- [Task requirements]
From the text below on a mother's memories and mourning after the Holocaust, list every geographical proper name (city, country or camp location), giving each name once, in order of first appearance and without any accompanying descriptive words.
*** Supplied text
It is said that in every survivor’s family, one child is unconsciously chosen to be a “memorial candle,” to carry on the mourning and to dedicate his or her life to the memory of the Shoah. That child takes part in the parents’ emotional world, assumes the burden, and becomes the link between past and future. I realize now that my mother chose me to be that candle.

Suzanna Eibuszyc and her motherThe author (L) and her mother (R)

My mother was forever haunted by her loved one’s images. She saw them starved and frozen in the streets of the Warsaw ghetto. She saw them in the cattle cars that took them to the Treblinka death camp. She escaped Warsaw in order to save herself, only to be captured and enslaved by the brutal Stalinist regime. Surviving in the remote corners of Russia, extraordinary courage and the hope of reunion with her family, kept her alive. In 1946, almost a year after the war ended, she was allowed to leave Russia, forced to settle in southwestern Poland. Still hoping to be reunited with her lost siblings, she made her way to Warsaw – only to witness the city’s devastation and the annihilation of her family.

My mother never stopped mourning.

My mother never forgave herself for saving her own life and abandoning them to the horrible deaths that followed. She never stopped mourning.

My parents’ huge losses were more than I could fathom. In time I came to realize it is impossible to recover from such a tragedy. They carried on with their lives, but the Holocaust was being played out in their minds every day. Understanding this became crucial in my understanding of myself.
******
*** Information provided
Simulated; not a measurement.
{"formula": "Ag2V3PoS6", "space_group": "P-62m", "property": "effective masses", "method": {"name": "r²SCAN without spin–orbit coupling or phonons, as the bare bands' conductivity masses, averaged over each edge's carriers at 300 K", "program": "The DFT code and BoltzTraP2 26.3.1", "known_error": "We have no test on magnets, whose masses depend strongly on the functional."}, "notes": ["A carrier's mass is the harmonic mean over directions.", "The distance to the next band is the least at one k-point, among the states within 0.1 eV of the edge.", "The masses are averaged over magnetic domains.", "Spin–orbit coupling on its heavy atoms can change the masses markedly.", "The moments are held in their order, which a real crystal may have lost at 300 K. Another order, even of nearly the same energy, can halve or double a heavy mass.", "The remaining notes are on the crystal's structure and ground state.", "Nearly all the compounds of Po from which the hull is built are copies of like elements' compounds, so a missing competing phase is likelier than usual.", "Without spin–orbit coupling, the gap in r²SCAN of a compound of Pb, Bi or Po can be far wider than the real one, as it is in PbTe and Bi₂Te₃.", "r²SCAN can choose the wrong magnetic order, or give one to a crystal that really has none."], "caution": "Some of these results are doubtful; see the notes after them.", "values": {"electron_mass_mₑ": 1.1, "electron_masses_by_direction_mₑ": {"in the ab plane": 6.2, "along c": 0.42}, "electron_density_of_states_mass_mₑ": 2.6, "effective_density_of_conduction_states_at_300_K_per_cm3": 1e+20, "distance_to_the_next_conduction_band_of_its_spin_eV": 0.36, "hole_mass_mₑ": 1.1, "hole_masses_by_direction_mₑ": {"in the ab plane": 0.84, "along c": 2.1}, "hole_density_of_states_mass_mₑ": 2.1, "effective_density_of_valence_states_at_300_K_per_cm3": 7.6e+19, "distance_to_the_next_valence_band_of_its_spin_eV": 0.07}, "structure": {"cell": {"a": 5.603, "c": 8.131}, "sites": [["Ag", "2c", "1/3", "2/3", 0], ["V", "3g", 0.3442, 0, 0.5], ["Po", "1a", 0, 0, 0], ["S", "2e", 0, 0, 0.332], ["S", "4h", "1/3", "2/3", 0.3186]], "relaxed_in": "r²SCAN", "starting_structure": "a calculated one, made by putting other elements into a structure from the Materials Project or the Crystallography Open Database, with its cell estimated from like compounds, by learned potentials and a fit to DFT's volumes"}, "ground_state": {"method": "r²SCAN", "program": "dft", "energy_above_hull_meV_per_atom": 0, "magnetic_order": "antiferromagnetic"}, "notes_on_the_results": {"notes": ["The gap of these bands, 0.14 eV, is well under HSE06's, 0.71, but HSE06 can overstate the gaps of such compounds, so either may be the nearer.", "The real crystal may be a metal, without these band edges.", "The magnetic cell is twice as large as the crystal's primitive cell. That folds the bands, so the next band can be the same one, brought from another wavevector.", "The remaining notes are on the crystal's structure and ground state.", "In its magnetic order, a distortion shifts atoms by up to 0.02 Å, which is averaged out in the structure that is given.", "The ground state's band edges weren't searched for again with spin–orbit coupling, so its gap with that may be too wide."]}, "run_times": {"this_property": ["r²SCAN single point with band energies, 7 runs (24 atoms, 90 k-points, spin-polarised): from 2.9 min (bands at 1 k-point) to 14 min (bands at 256 k-points) on 16 vCPUs (Intel Xeon), summing to 63 min.", "BoltzTraP2, band interpolation and Boltzmann transport (24 atoms, 10 bands, 676 irreducible k-points): 19 s on 4 vCPUs (AMD EPYC).", "Together these used 17 vCPU-hours."]}}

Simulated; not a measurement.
{"formula": "SnS2", "space_group": "P-3m1", "property": "surface energy and band edges", "of": {"face": "(0 0 0 1)", "termination": "S, with Sn at 1.46 Å beneath it as cut"}, "method": {"name": "r²SCAN+rVV10 on a slab, with HSE06 for the band edges that are marked so", "program": "dft", "known_error": "In our tests on ten faces, ionisation energies were on average 0.4 eV off in HSE06 and 0.8 in r²SCAN, and up to 1.1 and 1.7 too low (MgO), and seven faces' affinities 0.3 and 0.4 eV off on average, and up to 0.9 and 1.2; the surface energy is untested."}, "notes": ["Layers, chains or molecules can stay where the learned potential left them, with forces under the limit, so the outer atoms' moves are unsure.", "The cut breaks no bond between nearest neighbours.", "The slab is bare and stoichiometric. A learned potential (PET-OMat) chose its cut and starting positions, from which r²SCAN+rVV10 relaxed it, with its middle held. A reconstruction may have been missed.", "The values leave out spin–orbit coupling.", "The remaining notes are on the crystal's structure and ground state.", "The gap in r²SCAN+rVV10 is typically 20 to 30% too narrow, by our tests."], "structure": {"cell": {"a": 3.661, "c": 5.965}, "sites": [["Sn", "1a", 0, 0, 0], ["S", "2d", "1/3", "2/3", 0.2455]], "relaxed_in": "r²SCAN+rVV10", "starting_structure": "a measured one from the Crystallography Open Database", "slab": {"atoms": 12, "thickness_A": 23.9, "surface_cell": {"a": 3.66, "b": 3.66, "gamma": 120.0}}}, "values": {"surface_energy_J_per_m2": 0.14, "cleavage_energy_meV_per_A2": 17.0, "ionisation_energy_eV": 6.97, "electron_affinity_eV": 5.23, "ionisation_energy_hse06_eV": 7.32, "electron_affinity_hse06_eV": 5.0, "gap_at_face_eV": 1.73, "tensile_surface_stress_averaged_over_directions_N_per_m": 0.1, "outer_atoms_move_out_from_slab_middle_A": {"S": 0.0}}, "measured": ["Measured on SnS2 (P-3m1): electron affinity 4.2 eV.", "Measured on SnS2 (P-3m1): electron affinity 4.24 eV.", "Measured on SnS2 (P-3m1): electron affinity 4.16 eV (single crystal, 300 K, slight surface contamination, possible band bending, XPS and IPES).", "Measured on SnS2 (P-3m1): ionisation energy 6.44 eV (single crystal, 300 K, slight surface contamination, possible band bending, XPS)."], "ground_state": {"method": "r²SCAN+rVV10", "program": "dft", "energy_above_hull_meV_per_atom": 0, "magnetic_order": "none"}, "run_times": {"this_property": ["The learned potential PET-OMat, first guess at the structure, which DFT may not use (3 atoms): 7 s on 4 vCPUs (Intel Xeon).", "The learned potential PET-OMat, screening and relaxations of candidate slabs (at most 128 atoms, 12 faces): 42 s on 16 vCPUs (Intel Xeon).", "r²SCAN+rVV10 relaxation in a fixed cell, 2 runs (25 k-points, cell with vacuum, 2 steps): 11 s (9 atoms) and 26 s (12 atoms) on 4 vCPUs.", "r²SCAN+rVV10 single point, 4 runs: from 3 s (3 atoms, 180 k-points) to 9 s (9 atoms, 36 k-points, cell with vacuum) on 4 vCPUs (AMD EPYC), summing to 25 s.", "r²SCAN+rVV10 single point with band energies, 3 runs: from 2 s (3 atoms, 144 k-points, bands at 1 k-point) to 12 s (12 atoms, 36 k-points, bands at 16 k-points, cell with vacuum) on 4 vCPUs, summing to 17 s.", "HSE06 single point with band energies (3 atoms, 196 k-points, bands at 3 k-points): 15 s on 16 vCPUs (AMD EPYC).", "HSE06 single point (9 atoms, 16 k-points, cell with vacuum): 12 s on 16 vCPUs (Intel Xeon).", "Together these used 24 vCPU-minutes."]}}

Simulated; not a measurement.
{"formula": "Ta4Rh5Ir4", "space_group": "I4/m", "property": "electric field gradients and quadrupole couplings", "method": {"name": "r²SCAN", "program": "our DFT code", "known_error": "In our tests on 74 crystals, 83 quadrupole couplings of various elements lay typically 10% from the measured ones, and within 25% four times in five, though small ones can be far off."}, "notes": ["The gradients are for atoms at rest. Vzz is the tensor's principal value of largest size. A coupling is the size of eQVzz/h, for the isotope's tabulated quadrupole moment Q (Stone, IAEA, INDC(NDS)-0833, 2021). A site's number counts its element's sites in the structure's order. The gradients are calculated with harder PAW data than usual, which can change the gradients at elements other than Ir by about a tenth.", "Spin–orbit coupling is left out, which can move the gradients at and beside Ta and Ir. In our tests it moved some heavy elements' by next to nothing, and Bi's in Bi₂Se₃ by over half.", "The gradient at Ir is less sure than the known error says. In our repeats of gradients over 0.3 × 10²¹ V/m² that passed our other checks, our DFT code's and VASP's sizes differed by over a quarter at 17 of 48 sites of Ni and 12 of 44 of Ir, against 4% of all others."], "caution": "Some of these results are doubtful; see the notes after them.", "structure": {"cell": {"a": 9.973, "c": 3.932}, "sites": [["Ta", "8h", 0.1348, 0.2295, 0], ["Rh", "2a", 0, 0, 0], ["Rh", "8h", 0.3101, 0.4555, 0], ["Ir", "8h", 0.0898, 0.6181, 0]], "relaxed_in": "r²SCAN", "starting_structure": "a calculated one from the Alexandria database"}, "values": {"sites": {"Ta": {"Vzz_1e21_V_per_m2": -7.52, "asymmetry": 0.34, "isotope": "181Ta", "quadrupole_coupling_size_MHz": 576, "highest_NQR_line_MHz": 122}, "Rh1": {"Vzz_1e21_V_per_m2": -5.28, "asymmetry": 0.0}, "Rh2": {"Vzz_1e21_V_per_m2": -3.5, "asymmetry": 0.51}}}, "ground_state": {"method": "r²SCAN", "program": "our DFT code", "energy_above_hull_meV_per_atom": 93, "magnetic_order": "none"}, "notes_on_the_results": {"notes": ["By Löwdin's projections, Ir's d orbitals hold 7.92 electrons, and dxy + dx²−y² − (dxz + dyz)/2 − dz² is +0.02, with z along the axis of Vzz. These counts move charge from anions to cations, so they compare only between sites with like neighbours, and to about 0.03 electron. A positive imbalance makes Vzz more positive, but uneven p orbitals, which aren't counted, often outweigh it.", "At Ta, Rh1 and Rh2, a coarser mesh of k-points may change the gradient by up to a quarter, or by 0.04 × 10²¹ V/m² where it is small."]}, "run_times": {"this_property": ["Our DFT code, r²SCAN single point with electric field gradients, 2 runs (13 atoms, 800 eV cutoff): 31 s (648 k-points) and 64 s (1,029 k-points) on 16 vCPUs (AMD EPYC).", "Our DFT code, r²SCAN single point (13 atoms, 648 k-points): 38 s on 16 vCPUs (Intel Xeon).", "Together these used 35 vCPU-minutes."]}}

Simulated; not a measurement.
{"formula": "K2LiTe2", "space_group": "C2/m", "property": "spin–orbit splittings at the band edges", "method": {"name": "r²SCAN with spin–orbit coupling", "program": "dft", "known_error": "In our tests on 11 semiconductors with no atom heavier than tellurium, r²SCAN's split-off energies were typically 5% under the measured ones (in Carrier and Wei, arXiv:cond-mat/0403409), while its gaps are usually too narrow, and its spin splittings have had only one test against measurement (Sakano et al., arXiv:1205.3005)."}, "notes": ["The bands, and so the gap, were made self-consistent with spin–orbit coupling, with no atom moved.", "The crystal has an inversion, which with time reversal keeps every level twofold, so no band's spins are split.", "Coordinates of k are in the reciprocal axes of the conventional cell.", "The remaining notes are on the crystal's structure and ground state.", "The gap in r²SCAN+rVV10 is typically 20 to 30% too narrow, by our tests."], "values": {"r²SCAN_gap_without_the_coupling_eV": 1.53, "r²SCAN_gap_with_the_coupling_eV": 1.43, "valence_top_at": "zone-boundary point k = (1, 0, 0)", "conduction_bottom_at": "zone-boundary point k = (0, 0, 0.5)", "valence_spin_splitting_meV": 0, "valence_spin_splitting_coefficient_α_eV_Å": 0, "conduction_spin_splitting_meV": 0, "conduction_spin_splitting_coefficient_α_eV_Å": 0}, "structure": {"cell": {"a": 12.721, "b": 4.872, "c": 11.663, "beta": 108.37}, "sites": [["K", "4i", 0.0135, 0, 0.3441], ["K", "4i", 0.1738, 0, 0.0958], ["Li", "4i", 0.2602, 0, 0.5906], ["Te", "4i", 0.3267, 0, 0.3892], ["Te", "4i", 0.4668, 0, 0.106]], "relaxed_in": "r²SCAN+rVV10", "starting_structure": "a calculated one from the Alexandria database"}, "ground_state": {"method": "r²SCAN+rVV10", "program": "dft", "energy_above_hull_meV_per_atom": 63, "magnetic_order": "none"}, "notes_on_the_results": {"notes": ["Without the coupling, the valence edge at the zone-boundary point k = (1, 0, 0) has three levels within 249 meV. With it, the second pair of levels there lies 199 meV lower than the first, and the third 315 meV lower. The closest fit to one threefold level has a split-off energy of 144 meV. That doesn't count as a value, since without the coupling another level lies only 237 meV beyond them, and may be among those pairs.", "Without the coupling, the conduction edge isn't a threefold level that lies clear of the other bands, so it gets no split-off energy."]}, "run_times": {"this_property": ["r²SCAN single point, 2 runs (10 atoms): 18 s (30 k-points) and 27 s (120 k-points) on 4 vCPUs (Intel Xeon).", "r²SCAN single point with band energies (10 atoms, 30 k-points, bands at 73 k-points): 10 s on 16 vCPUs (Intel Xeon).", "r²SCAN single point with band energies, 2 runs (10 atoms, 30 k-points, bands at 22 k-points): 18 to 23 s each on 4 vCPUs (Intel Xeon).", "r²SCAN+SOC single point with band energies (10 atoms, 30 k-points, with a search for the band edges over many further k-points): 21 s on 16 vCPUs (Intel Xeon).", "Together these used 14 vCPU-minutes."]}}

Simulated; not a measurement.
{"formula": "GaF3", "space_group": "R-3c", "property": "relaxed structure and ground state", "method": {"name": "PBE0", "program": "dft", "in_general": "The crystal is relaxed with density functional theory in a plane-wave PAW code, using PBE0, a hybrid functional with a quarter of exact exchange, with spin. DFT starts from a learned potential's guess (PET-MAD or PET-OMat) where that lies near the starting structure, and from the starting structure too where the guess goes far. A few collinear magnetic orders are tried wherever a moment survives, and the relaxation keeps the starting symmetry unless such an order lowers it. All this is at 0 K, for perfectly ordered crystals, without zero-point energy, spin–orbit coupling, a Hubbard U or long-range dispersion forces. Here r²SCAN relaxes each crystal first and searches its magnetic orders. PBE0 then relaxes it again on a coarser k-mesh, and its energy is corrected to the usual mesh by the change that r²SCAN shows between the two. In HSE06, where we tested it, that leaves an error of about 2 meV per atom in an insulator, and up to 20 in a metal. Where both functionals give a crystal no moments and a gap of over 0.15 eV, and r²SCAN shows that the coarser mesh displaces its structure, that is corrected in the same way."}, "structure": {"cell": {"a": 5.081, "c": 13.089}, "sites": [["Ga", "6b", 0, 0, 0], ["F", "18e", 0.4041, 0, 0.25]], "relaxed_in": "PBE0", "starting_structure": "a measured one from the Crystallography Open Database", "before_relaxation": {"space_group": "R-3c", "cell": {"a": 5.012, "c": 12.99}, "sites": [["Ga", "6b", 0, 0, 0], ["F", "18e", 0.3924, 0, 0.25]]}}, "values": {"volume_Å3_per_atom": 12.19, "density_g_per_cm3": 4.31, "formation_energy_eV_per_atom": -2.794, "band_gap_eV": 8.29, "least_direct_gap_eV": 8.29, "magnetic_order": "none"}, "measured": ["Measured at an unlisted temperature: a = 5.012 Å and c = 12.990 Å (Zeitschrift für Kristallographie - New Crystal Structures 216, 18, 2001; COD 8100893). The relaxed volume is 3.6% larger. In the measured cell, the relaxed fractional coordinates put every atom within 0.06 Å of its measured place."], "notes_on_the_results": {"notes": ["Relaxed GaF₃: space group R-3c, 8 atoms in the primitive cell, 12.19 Å³ per atom, 4.31 g/cm³", "Neighbours: Ga has 6 F at 1.89 Å [GaF₆ octahedron]. F has 2 Ga at 1.89 Å (150° apart). The shortest Ga–Ga distance is 3.66 Å.", "Formation energy: −2.794 eV per atom, from α-Ga (space group Cmce) and F₂ molecules.", "Magnetism: no moments.", "r²SCAN had relaxed the crystal to 11.53 Å³ per atom.", "Band gap (PBE0): 8.29 eV, direct, at Γ. On this structure r²SCAN's gap is 6.00 eV, and direct."]}, "run_times": {"this_calculation": ["r²SCAN single point, 4 runs (8 atoms): from 2 s (50 k-points) to 8 s (432 k-points) on 4 vCPUs, summing to 22 s.", "r²SCAN relaxation (8 atoms, 100 k-points, 6 steps): 7 s on 4 vCPUs (AMD EPYC).", "PBE0 relaxation (8 atoms, 50 k-points, 5 steps): 27 s on 16 vCPUs (AMD EPYC).", "r²SCAN single point with band energies, 2 runs (8 atoms, 98 k-points): 2 s (bands at 3 k-points) and 6 s (bands at 65 k-points) on 4 vCPUs.", "PBE0 single point (8 atoms, 4×4×4 k-mesh): 4 s on 16 vCPUs (AMD EPYC).", "Together these used 11 vCPU-minutes."]}}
******
- [The completed task]
- Warsaw
- Treblinka
- Russia
- Poland